Last weekend, I did something completely new for me: I joined a hackathon and spent 48 hours in a hub building a product from scratch with people I had only just met.


I didn’t go in with my own idea, even though I’m the kind of person who always has a dozen concepts floating around. I went with an open heart and a simple goal: to get the experience. I wanted to listen, feel the energy, and see if any pitch genuinely resonated.


And it did — just one.


When the pitching started, most ideas were interesting, but only one clicked. I walked up to Ira, who pitched the initial idea, and we started talking. We aligned on how we both saw the problem and what kind of solution would make sense.


From there, the team formed naturally. A couple of project managers joined. Developers joined. In the end, we were seven people, and it felt surprisingly balanced — the kind of mix you’d intentionally recruit for a real “day one” startup team.


A hackathon forces pace and clarity


There’s no room for vague roles, endless debating, or waiting until the “next meeting.” Within hours, we had a clear problem statement, a direction, and responsibilities. Everyone leaned into what they were best at — product thinking, UX, logic, pitch structure, prototyping, validation, and technical build.


I also found myself organically stepping into the team lead role — something that comes naturally to me. I ended up:

  • organizing standups

  • managing time blocks and priorities

  • keeping the pace up

  • making sure responsibilities were clear

  • shaping the storyline and refining the pitch.

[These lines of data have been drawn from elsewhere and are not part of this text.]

{"compound": "RbCrCl3", "space_group": "C2/c", "system": "temperature: 300 K", "method": "r2SCAN+U+rVV10", "cutoff frequency for 50% of the phonon heat transport [cm-1]": 29, "cutoff frequency for 90% of the phonon heat transport [cm-1]": 97}
{"compound": "Mg(VO)2(PO4)2", "space_group": "C2/m", "method": "r2SCAN+U", "rms atomic displacement of magnesium per Cartesian direction at 298 K [Å]": 0.087, "rms atomic displacement of vanadium per Cartesian direction at 298 K [Å]": 0.069, "rms atomic displacement of phosphorus per Cartesian direction at 298 K [Å]": 0.065, "rms atomic displacement of oxygen per Cartesian direction at 298 K [Å]": 0.090}
{"compound": "La3MnAlS7", "space_group": "P63", "method": "DFT-r2SCAN", "remark": "without LO-TO splitting", "top zone-centre optical mode [cm-1]": 480}
{"compound": "FeSiP3O11", "space_group": "R-3c", "method": "r2SCAN+U", "Fe-projected ⟨ω_ph⟩ [cm-1]": 249, "Si-projected ⟨ω_ph⟩ [cm-1]": 613, "P-projected ⟨ω_ph⟩ [cm-1]": 643, "O-projected ⟨ω_ph⟩ [cm-1]": 540}
{"compound": "Hf2GaN", "space_group": "P6_3/mmc", "method": "DFT-r2SCAN", "closest Hf–N contact distance [Å]": 2.24, "closest Hf–Ga contact distance [Å]": 2.87}
{"compound": "hexavanadium tridecaoxide", "space_group": "Fmmm", "experimental value": "V6O13 (C2/m): formation enthalpy = -1062 kcal/mol (298 K)", "method": "DFT-r2SCAN", "formation energy per atom [eV atom⁻¹]": -2.58}
{"compound": "rhombohedral yttrium oxychloride", "method": "r2SCAN+rVV10", "rms atomic displacement of yttrium per Cartesian direction at 298 K [Å]": 0.079, "rms atomic displacement of oxygen per Cartesian direction at 298 K [Å]": 0.087, "rms atomic displacement of chlorine per Cartesian direction at 298 K [Å]": 0.101}
{"compound": "Ca2CrSbO6", "space_group": "P2_1/m", "method": "r2SCAN+U", "remark": "without LO-TO splitting", "top zone-centre optical mode [cm-1]": 765}
{"compound": "pyrite-type PtP2", "space_group": "Pa-3", "system": "electrons", "method": "HSE06 with spin–orbit coupling", "absolute Seebeck coefficient S(T = 600 K) at doping level N = 1e+18 cm⁻³ [μV K⁻¹]": -682, "absolute Seebeck coefficient S(T = 600 K) at doping level N = 1e+19 cm⁻³ [μV K⁻¹]": -486, "absolute Seebeck coefficient S(T = 600 K) at doping level N = 1e+20 cm⁻³ [μV K⁻¹]": -304, "absolute Seebeck coefficient S(T = 600 K) at doping level N = 1e+21 cm⁻³ [μV K⁻¹]": -161}
{"compound": "Cd2Sn2Sb3P", "space_group": "C2", "system": "at 300 K", "method": "r2SCAN+rVV10", "lattice thermal conductivity along the a axis within a single 100 nm grain [W/(m K)]": 1.9, "phonon thermal conductivity in the b direction inside one 100 nm grain [W/(m K)]": 2.2, "lattice contribution to the thermal conductivity along c within one grain of size 100 nm [W/(m K)]": 2.1}
{"compound": "Sr2FeCrAsO3", "space_group": "P4/nmm", "system": "temperature: 600 K", "method": "DFT-r2SCAN", "cubic anharmonic force as a percentage of the harmonic force at classical thermal displacements": 23, "% of heat-carrying phonon scattering from 4ph processes": 12, "percentage of lattice thermal conductivity from wave-like tunnelling": 11}
{"compound": "barium tetratitanate", "space_group": "Pmmn", "method": "DFT-r2SCAN", "effective LO phonon energy ħω_LO [meV]": 75}
{"compound": "orthorhombic zinc monoarsenide", "system": "temperature: 300 K", "experimental value": "thermal conductivity = 2 W/(m K) (295 K, total conductivity measured at 2-400 K)", "method": "DFT-r2SCAN", "phononic part of the thermal conductivity for heat flow along the crystallographic a axis [W/(m K)]": 2.9, "LTC along the b-axis [W/(m K)]": 3.5, "κ_ph ∥ c [W/(m K)]": 3.5}
{"compound": "CaCuGe2O6", "space_group": "P2_1/c", "method": "r2SCAN and HSE06", "max. polar LO freq. [cm-1]": 885}
{"compound": "La3AsS6", "space_group": "Cmc2_1", "method": "r2SCAN+rVV10", "largest phonon frequency in the Brillouin zone [cm-1]": 368, "frequency of the uppermost LO branch as q → 0 [cm-1]": 366}
{"compound": "PtSeS", "space_group": "C2/m", "system": "temperature: 300 K", "method": "r2SCAN+rVV10", "phononic part of the thermal conductivity for heat flow along the crystallographic a axis [W/(m K)]": 4.1, "LTC along the b-axis [W/(m K)]": 94, "κ_ph ∥ c [W/(m K)]": 78}
{"compound": "SrPd3O6", "space_group": "Cmmm", "method": "DFT-r2SCAN", "rms atomic displacement of strontium per Cartesian direction at 0 K [Å]": 0.039, "rms atomic displacement of palladium per Cartesian direction at 0 K [Å]": 0.030, "rms atomic displacement of oxygen per Cartesian direction at 0 K [Å]": 0.051}
{"compound": "Nb2RuPtSn2", "space_group": "I-42d", "system": "temperature: 600 K", "method": "DFT-r2SCAN", "frequency below which phonons contribute 50% of κ_L in 100 nm grains [cm-1]": 66, "frequency below which phonons contribute 90% of κ_L in 100 nm grains [cm-1]": 169}
{"compound": "murdochite-type Ni6MnO8", "system": "temperature: 600 K", "method": "r2SCAN+U", "cutoff frequency for 50% of the phonon heat transport [cm-1]": 65, "cutoff frequency for 90% of the phonon heat transport [cm-1]": 196}
{"compound": "AuTe2I", "space_group": "Pmma", "system": "electrons in the conduction band", "method": "HSE06 with spin–orbit coupling", "absolute Seebeck coefficient S(T = 300 K) at doping level N = 1e+18 cm⁻³ [μV K⁻¹]": 5, "absolute Seebeck coefficient S(T = 300 K) at doping level N = 1e+19 cm⁻³ [μV K⁻¹]": 3, "absolute Seebeck coefficient S(T = 300 K) at doping level N = 1e+20 cm⁻³ [μV K⁻¹]": -13, "absolute Seebeck coefficient S(T = 300 K) at doping level N = 1e+21 cm⁻³ [μV K⁻¹]": -35}
{"compound": "Ca2ZnSbN", "space_group": "P4/mmm", "system": "electrons in the conduction band", "method": "r2SCAN with spin–orbit coupling", "remark": "The undoped crystal's own electrons and holes change the coefficient by 10 μV/K or more up to 10²⁰ per cm³ at 300 K, up to 10²⁰ at 600 K and up to 10²¹ at 900 K, and the second set's often at heavier doping and lower temperature too. Those values, of which some even have their sign reversed, hang on the overlap, and on giving electrons and holes the same relaxation time. r2SCAN can close a real gap. HSE06 gives these bands no gap", "absolute Seebeck coefficient S(T = 300 K) at doping level N = 1e+18 cm⁻³ [μV K⁻¹]": 15, "absolute Seebeck coefficient S(T = 300 K) at doping level N = 1e+19 cm⁻³ [μV K⁻¹]": 15, "absolute Seebeck coefficient S(T = 300 K) at doping level N = 1e+20 cm⁻³ [μV K⁻¹]": 14, "absolute Seebeck coefficient S(T = 300 K) at doping level N = 1e+21 cm⁻³ [μV K⁻¹]": -24}
{"compound": "C12H24Cl2CuMn2N4O8", "space_group": "P-1", "method": "r2SCAN+rVV10", "average on-site force constant of Cl [N/m]": 57}
{"compound": "CaLa4Cu6S10", "space_group": "P-1", "method": "r2SCAN with spin–orbit coupling", "900 K thermoelectric power (TEP) without doping [μV K⁻¹]": 334}
{"compound": "Sr2ZnS3", "space_group": "Pnma", "system": "free holes", "method": "HSE06 with spin–orbit coupling", "peak relaxation-time-normalized power factor at 300 K [×10¹⁰ W/(m K² s)]": 8.5, "peak relaxation-time-normalized power factor at 600 K [×10¹⁰ W/(m K² s)]": 14, "peak relaxation-time-normalized power factor at 900 K [×10¹⁰ W/(m K² s)]": 19}
{"compound": "ZnCo3F8", "space_group": "C222", "system": "temperature: 300 K", "method": "r2SCAN+U", "frequency below which phonons contribute 50% of κ_L in 100 nm grains [cm-1]": 64, "frequency below which phonons contribute 90% of κ_L in 100 nm grains [cm-1]": 176}
{"compound": "Cd2TeSe", "space_group": "P-4m2", "method": "r2SCAN+rVV10", "computed spin-orbit-corrected direct band-gap energy [eV]": 0.70}
{"compound": "holmium pentaphosphide", "space_group": "P2_1/m", "method": "DFT-r2SCAN", "Ho-projected ⟨ω_ph⟩ [cm-1]": 104, "P-projected ⟨ω_ph⟩ [cm-1]": 304}
{"compound": "Cr2VS4", "space_group": "Cm", "method": "r2SCAN and HSE06", "elastic modulus c46 [GPa]": 13.0}
{"compound": "Sc4HfN4", "space_group": "R-3m", "method": "PBEsol with spin–orbit coupling", "phonon energy at which the cumulative resistivity at 77 K reaches 50% of its total [meV]": 23}
{"compound": "Sr3SnTe4", "space_group": "P4/mmm", "system": "electrons in the conduction band", "method": "HSE06 with spin–orbit coupling", "absolute Seebeck coefficient S(T = 300 K) at doping level N = 1e+18 cm⁻³ [μV K⁻¹]": -402, "absolute Seebeck coefficient S(T = 300 K) at doping level N = 1e+19 cm⁻³ [μV K⁻¹]": -210, "absolute Seebeck coefficient S(T = 300 K) at doping level N = 1e+20 cm⁻³ [μV K⁻¹]": -62, "absolute Seebeck coefficient S(T = 300 K) at doping level N = 1e+21 cm⁻³ [μV K⁻¹]": -37}
{"compound": "MgHgTe2", "space_group": "R3m", "system": "electrons in the conduction band", "method": "r2SCAN with spin–orbit coupling", "remark": "The undoped crystal's own electrons and holes change the coefficient by 10 μV/K or more up to 10¹⁸ per cm³ at 900 K, and the second set's often at heavier doping and lower temperature too. Those values hang on the gap, and on giving electrons and holes the same relaxation time. r2SCAN usually makes a gap too narrow. HSE06 gives these bands a gap of 0.74 eV", "absolute Seebeck coefficient S(T = 300 K) at doping level N = 1e+18 cm⁻³ [μV K⁻¹]": -163, "absolute Seebeck coefficient S(T = 300 K) at doping level N = 1e+19 cm⁻³ [μV K⁻¹]": -53}
{"compound": "Ca2ZnMoN4", "space_group": "Pmn2_1", "method": "DFT-r2SCAN", "remark": "has imaginary modes", "most negative vibrational frequency of the lattice [cm-1]": -23, "largest phonon frequency in the Brillouin zone [cm-1]": 900, "frequency of the uppermost LO branch as q → 0 [cm-1]": 900}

In short: the problem and the prototype


Here’s the core issue we tackled:

SMBs don’t have continuous visibility into short-term cash risk.


Forecasting and “what-if” testing are still mostly spreadsheet-driven — manual, fragmented, and slow. The forecast is almost always behind reality: payments come in late, costs change, tax weeks hit, and payroll lands.


In other words, many businesses don’t fail because they’re unprofitable on paper — they fail because cash timing becomes a silent killer.


Our solution: WhatIF — a “cash assistant” for stress-testing


We built WhatIF Sandbox: a 13-week cashflow stress-testing tool that turns spreadsheet forecasting into something more immediate, visual, and decision-oriented.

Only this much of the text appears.